Some people very close to me have recently announced their pregnancies (when I'm allowed, I'll let you know who they are!)!
I am so so so sooooo happy for them but always, with that wonderful happiness, there is potential for such great sorrow. It's so hard (especially this time of year) to think about that profound sadness and how to make happy Christmas memories out of it all. I have a picture of myself from the Christmas '01. I was on the couch completely miserable with morning sickness, watching the kids open their presents. Two days later I started to lose my fourth baby (early miscarriage). I look bloated, unhealthy, and unhappy. I looked that way because I WAS all those things. I almost threw that picture away about 10 times because it's not a happy memory and I think I knew at that time that something was not quite right. I'd rather just throw away the whole memory all together but that would mean that I'd have to forget my CHILD. How could I do that? As painful as those memories are (I lost another baby a few months later). I force myself to revisit them so that those babies are prayed for and aren't forgotten.

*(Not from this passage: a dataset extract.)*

10.3, 10.9, 11.3], "RPBE": [0.22, 0.22, 12.0, 12.3, 12.6], "log10_prefactor": 14.3}, {"step": "Rh* → Rh(s)", "values": "as above"}]}, "by_thermodynamics": {"about": "Each reactant's most favourable overall reaction by itself or with the film, whatever its rate, among the calculated solids and this network's gases, by rev-vdW-DF2's free energy at 300 °C.", "Rh(acac)3": {"reaction": "Rh(acac)3(g) → Rh(s) + 27/4 C(s) + 3 CO2(g) + 21/4 CH4(g)", "electronic energy, and free energy at 200, 300 and 400 °C with each gas at 1 bar, in eV": {"rev-vdW-DF2": [-4.12, -9.22, -10.18, -11.11], "r²SCAN+rVV10": [-3.84, -8.94, -9.89, -10.83], "optB88-vdW": [-4.01, -9.11, -10.07, -11.0], "RPBE": [-4.95, -10.05, -11.01, -11.94]}, "agreement": "The functionals agree on the sign at 300 °C, where they differ by up to 1.12 eV, or 11% of its mean size."}, "H2O2": {"reaction": "1/2 Rh(s) + H2O2(g) → 1/2 RhO2(s) + H2O(g)", "electronic energy, and free energy at 200, 300 and 400 °C with each gas at 1 bar, in eV": {"rev-vdW-DF2": [-2.43, -2.3, -2.27, -2.24], "r²SCAN+rVV10": [-2.66, -2.53, -2.5, -2.47], "optB88-vdW": [-2.54, -2.41, -2.38, -2.35], "RPBE": [-2.05, -1.92, -1.89, -1.86]}, "agreement": "The functionals agree on the sign at 300 °C, where they differ by up to 0.61 eV, or 27% of its mean size."}}, "decomposition_in_the_gas": {"method": "Single points in Gaussian bases in our DFT code, on PBE0-D3(BJ) structures, for the single steps that a search with the learned potential OrbMol-v2 found likeliest. Saddles have transition-state theory's rates, and bonds that break without one a ceiling, from rejoining at every collision. The rates are for 10 Pa of the vapour in 100 Pa of N2, and are forward ones alone, so less is lost where the products rejoin. Surfaces, chains and routes of several steps aren't counted, and can be far faster. Against 5 measured rates of silanes' and aluminium alkyls' eliminations at high pressure, the rates were off by a mean factor of 18.1 in ωB97M-V, 19.8 in PBE0-D3(BJ) and 86.0 in r²SCAN-D4. As free-energy barriers, in ωB97M-V, 8 differences between them of over 0.2 eV (0.68 on average) were 29% off, and 100% had the right sign. So ωB97M-V missed our pass mark (tenfold, with differences under 50% off and 85% right in sign). No transition metal's rate was checked, nor the slowing at low pressure. These rates aren't in the simulation.", "Rh(acac)3": {"fastest_at_400_°C": "Rh(acac)3 → Rh(acac)2 + acac", "log10 of a ceiling on the calculated channels' forward rate per second at 200, 300 and 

0.8856, 0.0481], ["As", 0.3859, 0.6349, 0.0459], ["As", 0.6441, 0.3805, 0.0519], ["As", 0.8787, 0.1277, 0.0414], ["As", 0.6319, 0.8781, 0.0409], ["As", 0.8692, 0.6096, 0.0466], ["In", 0.9943, 0.2465, 0.9867], ["In", 0.24, 0.0122, 0.9911], ["In", 0.9977, 0.7494, 0.01], ["In", 0.2844, 0.4677, 0.0157], ["In", 0.5109, 0.2345, 0.0243], ["In", 0.7336, 0.0281, 0.9936], ["In", 0.4839, 0.781, 0.9949], ["In", 0.7581, 0.4801, 0.9912], ["Al", 0.636, 0.4407, 0.5391], ["O", 0.7613, 0.3212, 0.7396], ["O", 0.3399, 0.8327, 0.8855], ["O", 0.6307, 0.5957, 0.7834], ["Al", 0.3914, 0.3223, 0.8726], ["Al", 0.4836, 0.3966, 0.9519], ["O", 0.3648, 0.0868, 0.9236], ["Al", 0.8991, 0.3387, 0.7274], ["Lu", 0.769, 0.373, 0.6425], ["O", 0.4206, 0.9346, 0.5803], ["O", 0.0995, 0.1432, 0.8053], ["O", 0.6156, 0.0784, 0.5957], ["Lu", 0.5832, 0.9459, 0.7152], ["O", 0.0106, 0.7123, 0.6832], ["Al", 0.3387, 0.5509, 0.8934], ["O", 0.5108, 0.4194, 0.7385], ["Al", 0.0625, 0.7888, 0.8357], ["O", 0.1184, 0.5902, 0.7593], ["O", 0.8308, 0.3346, 0.891], ["Al", 0.9086, 0.4354, 0.9159], ["O", 0.6923, 0.6324, 0.9639], ["O", 0.7354, 0.5411, 0.5502], ["O", 0.5947, 0.7479, 0.5281], ["O", 0.8422, 0.3578, 0.583], ["Lu", 0.4906, 0.4912, 0.8011], ["Al", 0.2627, 0.738, 0.5641], ["O", 0.9719, 0.812, 0.796], ["Al", 0.4962, 0.6434, 0.5375], ["O", 0.0313, 0.4691, 0.8888], ["Lu", 0.086, 0.0684, 0.6231], ["Lu", 0.5757, 0.2031, 0.5535], ["O", 0.673, 0.8418, 0.6015], ["Al", 0.1405, 0.3776, 0.8773], ["O", 0.7002, 0.9841, 0.6667], ["Lu", 0.4738, 0.1247, 0.8017], ["Lu", 0.6752, 0.6709, 0.5963], ["O", 0.1251, 0.9387, 0.947], ["O", 0.3625, 0.1626, 0.7584], ["Lu", 0.4908, 0.4439, 0.6263], ["Al", 0.8906, 0.2574, 0.549], ["Lu", 0.0174, 0.5202, 0.8084], ["Lu", 0.2596, 0.472, 0.5323], ["O", 0.8586, 0.9896, 0.5972], ["O", 0.8811, 0.5817, 0.9249], ["O", 0.357, 0.6772, 0.5289], ["O", 0.1901, 0.3159, 0.5445], ["Lu", 0.8494, 0.9345, 0.8041], ["O", 0.7102, 0.3741, 0.816], ["O", 0.5323, 0.519, 0.513], ["O", 0.7874, 0.6353, 0.7227], ["O", 0.7086, 0.9666, 0.8475], ["Lu", 0.9833, 0.8703, 0.7306], ["Lu", 0.2738, 0.5895, 0.6337], ["Lu", 0.344, 0.448, 0.7194], ["Al", 0.1229, 0.1887, 0.5404], ["O", 0.9177, 0.373, 0.6763], ["O", 0.5885, 0.7707, 0.7282], ["Al", 0.4816, 0.8218, 0.8961], ["Al", 0.8481, 0.0111, 0.5442], ["Al", 0.088, 0.0333, 0.8399], ["Lu", 0.5707, 0.5894, 0.708], ["O", 0.9006, 0.3884, 0.9683], ["O", 0.9506, 0.0084, 0.8568], ["O", 0.653, 0.3203, 0.5102], ["Al", 0.0625, 0.6223, 0.5392], ["O", 0.6701, 0.6629, 0.6592], ["O", 0.3456, 0.3893, 0.4838], ["Al", 0.8043, 0.7002, 0.9397], ["O", 0.7509, 0.9216, 0.5203], ["O", 0.0265, 0.9475, 0.673], ["O", 0.7518, 0.7775, 0.8975], ["Lu", 0.3494, 0.041, 0.539], ["O", 0.6144, 0.1913, 0.771], ["Lu", 0.2653, 0.6127, 0.7994], ["O", 0.548, 0.9683, 0.7807], ["O", 0.0012, 0.1829, 0.5677], ["Al", 0.6986, 0.9135, 0.8982], ["O", 0.3652, 0.0064, 0.837], ["Al", 0.7332, 0.2537, 0.7887], ["O", 0.7801, 0.9999, 0.93], ["Al", 0.7253, 0.7534, 0.7471], ["O", 0.7195, 0.8015, 0.799], ["Lu", 0.5962, 0.282, 0.7115], ["Lu", 0.653, 0.3633, 0.8785], ["O", 0.8852, 0.8027, 0.9642], ["O", 0.1653, 0.0777, 0.8823], ["O", 0.9882, 0.7403, 0.5346], ["O", 0.5308, 0.0632, 0.5142], ["O", 0.0174, 0.7956, 0.8871], ["O", 0.1435, 0.1454, 0.4892], ["O", 0.8021, 0.1488, 0.5317], ["Al", 0.7744, 0.9104, 0.629], ["O", 0.5187, 0.6009, 0.5885], ["O", 0.232, 0.3031, 0.7206], ["O", 0.5525, 0.7946, 0.8506], ["O", 0.8503, 0.1787, 0.8061], ["O", 0.6276, 0.5499, 0.8805], ["Al", 0.3012, 0.8777, 0.8357], ["O", 0.1951, 0.8333, 0.5324], ["O", 0.3975, 0.3099, 0.6593], ["O", 0.3222, 0.4486, 0.5959], ["Al", 0.9771, 0.1521, 0.7764], ["O", 0.2365, 0.6315, 0.9127], ["O", 0.7013, 0.225, 0.6595], ["Lu", 0.23, 0.275, 0.7873], ["O", 0.5617, 0.936, 0.9145], ["Lu", 0.7731, 0.4977, 0.7742], ["Lu", 0.5356, 0.115, 0.9237], ["Al", 0.0017, 0.8262, 0.6449], ["Lu", 0.5895, 0.9276, 0.5565], ["O", 0.3687, 0.9239, 0.4872], ["O", 0.5261, 0.1171, 0.6862], ["O", 0.626, 0.439, 0.6714], ["Lu", 0.8339, 0.1563, 0.8809], ["O", 0.509, 0.7213, 0.9342], ["O", 0.2837, 0.4143, 0.8856], ["O", 0.1325, 0.5571, 0.4979], ["O", 0.3006, 0.7553, 0.6148], ["O", 0.1998, 0.0959, 0.5705], ["Lu", 0.346, 0.1661, 0.6934], ["O", 0.8348, 0.5653, 0.624], ["Al", 0.612, 0.8875, 0.8174], ["O", 0.9084, 0.3255, 0.5001], ["Al", 0.1216, 0.6409, 0.7093], ["Al", 0.0538, 0.8596, 0.5476], ["O", 0.6235, 0.4344, 0.9498], ["O", 0.1759, 0.6209, 0.5738], ["Lu", 0.0589, 0.6344, 0.9083], ["O", 0.4122, 0.3655, 0.9963], ["O", 0.9705, 0.5158, 0.5456], ["Al", 0.8566, 0.5014, 0.5752], ["O", 0.9627, 0.125, 0.9307], ["O", 0.3154, 0.7877, 0.7951], ["O", 0.3983, 0.6094, 0.7501], ["O", 0.8569, 0.7946, 0.6442], ["O", 0.3878, 0.5831, 0.845], ["Lu", 0.2306, 0.7979, 0.9384], ["O", 0.8505, 0.5811, 0.8222], ["O", 0.9353, 0.4454, 0.7591], ["O", 0.1051, 0.6936, 0.9676], ["O", 0.1712, 0.52, 0.6802], ["Al", 0.108, 0.1446, 0.9256], ["O", 0.4995, 0.3546, 0.8405], ["O", 0.9834, 0.9723, 0.5241], ["Lu", 0.3439, 0.912, 0.6378], ["Lu", 0.2856, 0.2674, 0.6021], ["O", 0.1446, 0.1511, 0.9781], ["O", 0.1358, 0.2403, 0.6384], ["O", 0.4414, 0.5216, 0.931], ["O", 0.343, 0.8657, 0.9799], ["O", 0.4278, 0.9019, 0.6929], ["O", 0.0001, 0.2406, 0.7349], ["O", 0.602, 0.1369, 0.9824], ["O", 0.2168, 0.7487, 0.7082], ["O", 0.8115, 0.8656, 0.735], ["O", 0.1212, 0.3794, 0.8239], ["O", 0.1164, 0.6545, 0.8384], ["O", 0.1149, 0.2801, 0.9129], ["O", 0.4172, 0.5596, 0.6701], ["O", 0.2653, 0.0632, 0.6493], ["Al",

I don't mention these things often and I've had a hard time "naming" or grieving my babies because it seems like such a private thing. Sometimes when I'm talking about it, I get embarrassed like I'm maybe embarrassing the person I'm talking to because they don't know how to react to sad news like that, so then I change the subject and shove it in the back of my mind again. Do you know what I mean? I hope not, because that means you've had that loss too and it's so wretchedly awful on so many levels.
Please, if you have a moment, could you say a prayer for my friend and her family this Christmas? That's all. They need some spiritual support and I can't think of a better way than to send earnest prayers to Heaven that their hearts are lightened despite their GREAT LOSS.